■ Problem requirements
Locate the line that contains "Cl 0.347 1.746 -2.699" in the entries below, then repeat it and every following line through the line that contains "H 0.503 1.525 -1.136", exactly, and no others.
Material supplied section start
Relaxed structures: MgZn3Se4

In MgZn3Se4, every Mg atom was replaced by Ca or Cd. Each began in the structure of MgZn3Se4, and the atoms and the lattice relaxed within its symmetry.

MgZn3Se4 (P-43m), relaxed in LDA (SIESTA):
{"group": "P-43m", "cell": {"a": 5.699}, "sites": [["Mg", "1a", 0, 0, 0], ["Se", "4e", 0.2566, 0.2566, 0.2566], ["Zn", "3c", 0, 0.5, 0.5]]}

CaZn3Se4 (P-43m), relaxed in r2SCAN (VASP):
{"group": "P-43m", "cell": {"a": 5.895}, "sites": [["Ca", "1a", 0, 0, 0], ["Se", "4e", 0.27, 0.27, 0.27], ["Zn", "3c", 0, 0.5, 0.5]]}

CaZn3Se4 (P-43m), relaxed in PBEsol (VASP):
{"group": "P-43m", "cell": {"a": 5.861}, "sites": [["Ca", "1a", 0, 0, 0], ["Se", "4e", 0.2701, 0.2701, 0.2701], ["Zn", "3c", 0, 0.5, 0.5]]}

CaZn3Se4 (P-43m), relaxed in HSE06 (VASP):
{"group": "P-43m", "cell": {"a": 5.924}, "sites": [["Ca", "1a", 0, 0, 0], ["Se", "4e", 0.2695, 0.2695, 0.2695], ["Zn", "3c", 0, 0.5, 0.5]]}

CaZn3Se4 (P-43m), relaxed in LDA (SIESTA):
{"group": "P-43m", "cell": {"a": 5.837}, "sites": [["Ca", "1a", 0, 0, 0], ["Se", "4e", 0.2686, 0.2686, 0.2686], ["Zn", "3c", 0, 0.5, 0.5]]}

CdZn3Se4 (P-43m), relaxed in HSE06 (VASP):
{"group": "P-43m", "cell": {"a": 5.809}, "sites": [["Cd", "1a", 0, 0, 0], ["Se", "4e", 0.2609, 0.2609, 0.2609], ["Zn", "3c", 0, 0.5, 0.5]]}

CdZn3Se4 (P-43m), relaxed in LDA (SIESTA):
{"group": "P-43m", "cell": {"a": 5.726}, "sites": [["Cd", "1a", 0, 0, 0], ["Se", "4e", 0.2607, 0.2607, 0.2607], ["Zn", "3c", 0, 0.5, 0.5]]}

CdZn3Se4 (P-43m), held on the lattice of MgZn3Se4, relaxed in r2SCAN (VASP):
{"group": "P-43m", "cell": {"a": 5.735}, "sites": [["Cd", "1a", 0, 0, 0], ["Se", "4e", 0.2618, 0.2618, 0.2618], ["Zn", "3c", 0, 0.5, 0.5]]}

CdZn3Se4 (P-43m), held on the lattice of MgZn3Se4, relaxed in PBEsol (VASP):
{"group": "P-43m", "cell": {"a": 5.713}, "sites": [["Cd", "1a", 0, 0, 0], ["Se", "4e", 0.2616, 0.2616, 0.2616], ["Zn", "3c", 0, 0.5, 0.5]]}

CdZn3Se4 (P-43m), held on the lattice of MgZn3Se4, relaxed in HSE06 (VASP):
{"group": "P-43m", "cell": {"a": 5.759}, "sites": [["Cd", "1a", 0, 0, 0], ["Se", "4e", 0.2611, 0.2611, 0.2611], ["Zn", "3c", 0, 0.5, 0.5]]}

CdZn3Se4 (P-43m), held on the lattice of MgZn3Se4, relaxed in LDA (SIESTA):
{"group": "P-43m", "cell": {"a": 5.699}, "sites": [["Cd", "1a", 0, 0, 0], ["Se", "4e", 0.2608, 0.2608, 0.2608], ["Zn", "3c", 0, 0.5, 0.5]]}

Relaxed structures from a DFT study of gaseous TaCl4(SMe); name: tetrachloro(methanethiolato)tantalum

They can include metastable forms and fragments. An ion may have rearranged or come apart. Learned potentials proposed many of the starting structures.

The neutral form of TaCl4(SMe) (1 C, 4 Cl, 3 H, 1 S and 1 Ta atoms, singlet), relaxed in ωB97X-D3(BJ):
10
pbc="F F F"
Ta -0.676 1.108 -0.766
Cl -1.878 2.592 0.477
Cl 0.347 1.746 -2.699
Cl -2.556 0.385 -1.89
Cl 1.238 1.533 0.462
C 0.825 -1.491 0.972
S -0.584 -1.131 -0.109
H 0.758 -2.553 1.207
H 1.762 -1.285 0.459
H 0.764 -0.905 1.886

The cation of TaCl4(SMe) (1 C, 4 Cl, 3 H, 1 S and 1 Ta atoms, charge +1, doublet), relaxed in ωB97X-D3(BJ):
10
pbc="F F F"
Ta -0.423 1.326 -0.873
Cl -2.184 2.306 0.081
Cl -0.088 2.766 -2.545
Cl -0.79 -0.503 -2.117
Cl 1.559 1.551 0.144
C 0.485 -1.591 1.044
S -0.857 -0.422 1.082
H 0.165 -2.513 1.527
H 0.834 -1.771 0.028
H 1.299 -1.148 1.629

The anion of TaCl4(SMe) (1 C, 4 Cl, 3 H, 1 S and 1 Ta atoms, charge -1, doublet), relaxed in ωB97X-D3(BJ):
10
pbc="F F F"
Ta -0.681 1.083 -0.761
Cl -1.946 2.464 0.645
Cl 0.452 1.573 -2.751
Cl -2.662 0.528 -2.009
Cl 1.305 1.679 0.486
C 0.822 -1.487 0.964
S -0.602 -1.153 -0.118
H 0.794 -2.547 1.224
H 1.754 -1.257 0.452
H 0.764 -0.884 1.869

The neutral form of TaCl3(SMe) (1 C, 3 Cl, 3 H, 1 S and 1 Ta atoms, doublet), relaxed in ωB97X-D3(BJ):
9
pbc="F F F"
Ta 0.212 -1.509 0.372
Cl -1.996 -1.861 -0.105
Cl 0.884 -2.895 2.063
Cl 1.713 -1.592 -1.35
C -0.206 1.646 -0.317
S 0.318 0.644 1.117
H -1.205 1.353 -0.639
H -0.222 2.69 -0.005
H 0.503 1.525 -1.136

The cation of TaCl3(SMe) (1 C, 3 Cl, 3 H, 1 S and 1 Ta atoms, charge +1, singlet), relaxed in ωB97X-D3(BJ):
9
pbc="F F F"
Ta 0.143 -1.281 0.391
Cl -2.053 -1.474 0.088
Cl 0.83 -2.714 1.916
Cl 1.254 -1.59 -1.512
C -0.092 1.463 -0.3
S 0.623 0.751 1.235
H -0.469 0.721 -1.018
H -0.93 2.093 -0.006
H 0.694 2.031 -0.793

The anion of TaCl3(SMe) (1 C, 3 Cl, 3 H, 1 S and 1 Ta atoms, charge -1, triplet), relaxed in ωB97X-D3(BJ):
9
pbc="F F F"
Ta -0.675 0.747 -1.243
Cl 0.89 2.072 -2.446
Cl -2.69 2.022 -1.336
Cl -0.368 -1.467 -2.057
C 0.672 -0.769 1.437
S -0.659 0.434 1.11
H 1.647 -0.334 1.21
H 0.533 -1.663 0.829
H 0.649 -1.043 2.495
Relaxed structures: PrMn2Ge2

Films of PrMn2Ge2 with (100) faces were cut to different thicknesses. Each has the bulk's composition, and bare surfaces. The in-plane lattice was held at the bulk's, and all atoms relaxed.

PrMn2Ge2 (I4/mmm), spin-polarized, relaxed in PBEsol (our DFT code):
{"group": "I4/mmm", "cell": {"a": 3.946, "c": 10.603}, "sites": [["Ge", "4e", 0, 0, 0.3778], ["Mn", "4d", 0, 0.5, 0.25], ["Pr", "2a", 0, 0, 0]]}

PrMn2Ge2 (I4/mmm), spin-polarized, relaxed in r2SCAN (VASP) (doubtful):
{"group": "I4/mmm", "cell": {"a": 4.224, "c": 11.088}, "sites": [["Ge", "4e", 0, 0, 0.3827], ["Mn", "4d", 0, 0.5, 0.25], ["Pr", "2a", 0, 0, 0]]}

The (100) surface of PrMn2Ge2 (I4/mmm), 3.9 Å film, spin-polarized, relaxed in PBEsol (our DFT code):
10
Lattice="10.6032 0 0 0 3.9459 0 0 0 14.9555" pbc="T T F"
Ge 1.37 1.973 6.2
Ge 9.233 1.973 6.2
Mn 2.666 0 6.603
Mn 7.937 0 6.603
Pr 5.302 1.973 6.917
Pr 0 0 8.038
Mn 2.636 1.973 8.352
Mn 7.967 1.973 8.352
Ge 3.931 0 8.755
Ge 6.672 0 8.755

The (100) surface of PrMn2Ge2 (I4/mmm), 3.9 Å film, spin-polarized, relaxed in r2SCAN (VASP) (doubtful):
10
Lattice="11.1583 0 0 0 4.211 0 0 0 14.9555" pbc="T T F"
Mn 2.813 0 6.363
Mn 8.345 0 6.363
Ge 1.511 2.105 6.381
Ge 9.647 2.105 6.381
Pr 5.579 2.105 6.869
Pr 0 0 8.086
Ge 4.068 0 8.575
Ge 7.09 0 8.575
Mn 2.766 2.105 8.593
Mn 8.393 2.105 8.593
Relaxed structures: Ba2EuSbO6

In Ba2EuSbO6, one Ba atom in 8 was replaced by Cs or La. All runs used one cell of 40 atoms, in which the atoms and the lattice relaxed.

Ba2EuSbO6 (Fm-3m), spin-polarized, relaxed in PBEsol:
{"group": "Fm-3m", "cell": {"a": 8.477}, "sites": [["Ba", "8c", 0.25, 0.25, 0.25], ["Eu", "4a", 0, 0, 0], ["O", "24e", 0, 0, 0.2647], ["Sb", "4b", 0, 0, 0.5]]}

Ba2EuSbO6 (Fm-3m), spin-polarized, relaxed in r2SCAN:
{"group": "Fm-3m", "cell": {"a": 8.521}, "sites": [["Ba", "8c", 0.25, 0.25, 0.25], ["Eu", "4a", 0, 0, 0], ["O", "24e", 0, 0, 0.2665], ["Sb", "4b", 0, 0, 0.5]]}

Cs substituting for Ba in Ba2EuSbO6 (Fm-3m), 1 in 8, spin-polarized, relaxed in PBEsol:
{"group": "P-43m", "cell": {"a": 8.472}, "sites": [["Ba", "1a", 0, 0, 0], ["Ba", "3c", 0, 0.5, 0.5], ["Ba", "3d", 0, 0, 0.5], ["Cs", "1b", 0.5, 0.5, 0.5], ["Eu", "4e", 0.2522, 0.2522, 0.7478], ["O", "12i", 0.0114, 0.2473, 0.2473], ["O", "12i", 0.2411, 0.2411, 0.4832], ["Sb", "4e", 0.2476, 0.2476, 0.2476]]}

Cs substituting for Ba in Ba2EuSbO6 (Fm-3m), 1 in 8, spin-polarized, relaxed in r2SCAN:
{"group": "P-43m", "cell": {"a": 8.513}, "sites": [["Ba", "1a", 0, 0, 0], ["Ba", "3c", 0, 0.5, 0.5], ["Ba", "3d", 0, 0, 0.5], ["Cs", "1b", 0.5, 0.5, 0.5], ["Eu", "4e", 0.2523, 0.2523, 0.7477], ["O", "12i", 0.0129, 0.2475, 0.2475], ["O", "12i", 0.2414, 0.2414, 0.4814], ["Sb", "4e", 0.2474, 0.2474, 0.2474]]}

La substituting for Ba in Ba2EuSbO6 (Fm-3m), 1 in 8, spin-polarized, relaxed in PBEsol:
{"group": "P-43m", "cell": {"a": 8.48}, "sites": [["Ba", "1a", 0, 0, 0], ["Ba", "3c", 0, 0.5, 0.5], ["Ba", "3d", 0, 0, 0.5], ["Eu", "4e", 0.2484, 0.2484, 0.7516], ["La", "1b", 0.5, 0.5, 0.5], ["O", "12i", 0.0187, 0.2536, 0.2536], ["O", "12i", 0.26, 0.26, 0.4875], ["Sb", "4e", 0.2534, 0.2534, 0.2534]]}

La substituting for Ba in Ba2EuSbO6 (Fm-3m), 1 in 8, spin-polarized, relaxed in r2SCAN:
{"group": "P-43m", "cell": {"a": 8.522}, "sites": [["Ba", "1a", 0, 0, 0], ["Ba", "3c", 0, 0.5, 0.5], ["Ba", "3d", 0, 0, 0.5], ["Eu", "4e", 0.2483, 0.2483, 0.7517], ["La", "1b", 0.5, 0.5, 0.5], ["O", "12i", 0.0205, 0.2534, 0.2534], ["O", "12i", 0.2598, 0.2598, 0.486], ["Sb", "4e", 0.2534, 0.2534, 0.2534]]}

Relaxed structures: GaN

Films of GaN with (110) faces were cut to different thicknesses. Each has the bulk's composition, and bare surfaces. The in-plane lattice was held at the bulk's, and all atoms relaxed.

The (110) surface of GaN (F-43m), 11.2 Å film, relaxed in PBE (Quantum ESPRESSO):
14
Lattice="3.216 0 0 0 4.5481 0 0 0 22.5993" pbc="T T F"
N 0.265 3.562 6.436
Ga 1.873 2.654 6.676
Ga 0.265 0.165 8.028
N 1.873 1.28 8.065
Ga 1.873 2.435 9.701
N 0.265 3.573 9.684
Ga 0.265 0.149 11.3
N 1.873 1.289 11.3
Ga 1.873 2.435 12.898
N 0.265 3.573 12.916
N 1.873 1.28 14.534
Ga 0.265 0.165 14.572
Ga 1.873 2.654 15.923
N 0.265 3.562 16.163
Material supplied section end
■ Task solution
Cl 0.347 1.746 -2.699
Cl -2.556 0.385 -1.89
Cl 1.238 1.533 0.462
C 0.825 -1.491 0.972
S -0.584 -1.131 -0.109
H 0.758 -2.553 1.207
H 1.762 -1.285 0.459
H 0.764 -0.905 1.886

The cation of TaCl4(SMe) (1 C, 4 Cl, 3 H, 1 S and 1 Ta atoms, charge +1, doublet), relaxed in ωB97X-D3(BJ):
10
pbc="F F F"
Ta -0.423 1.326 -0.873
Cl -2.184 2.306 0.081
Cl -0.088 2.766 -2.545
Cl -0.79 -0.503 -2.117
Cl 1.559 1.551 0.144
C 0.485 -1.591 1.044
S -0.857 -0.422 1.082
H 0.165 -2.513 1.527
H 0.834 -1.771 0.028
H 1.299 -1.148 1.629

The anion of TaCl4(SMe) (1 C, 4 Cl, 3 H, 1 S and 1 Ta atoms, charge -1, doublet), relaxed in ωB97X-D3(BJ):
10
pbc="F F F"
Ta -0.681 1.083 -0.761
Cl -1.946 2.464 0.645
Cl 0.452 1.573 -2.751
Cl -2.662 0.528 -2.009
Cl 1.305 1.679 0.486
C 0.822 -1.487 0.964
S -0.602 -1.153 -0.118
H 0.794 -2.547 1.224
H 1.754 -1.257 0.452
H 0.764 -0.884 1.869

The neutral form of TaCl3(SMe) (1 C, 3 Cl, 3 H, 1 S and 1 Ta atoms, doublet), relaxed in ωB97X-D3(BJ):
9
pbc="F F F"
Ta 0.212 -1.509 0.372
Cl -1.996 -1.861 -0.105
Cl 0.884 -2.895 2.063
Cl 1.713 -1.592 -1.35
C -0.206 1.646 -0.317
S 0.318 0.644 1.117
H -1.205 1.353 -0.639
H -0.222 2.69 -0.005
H 0.503 1.525 -1.136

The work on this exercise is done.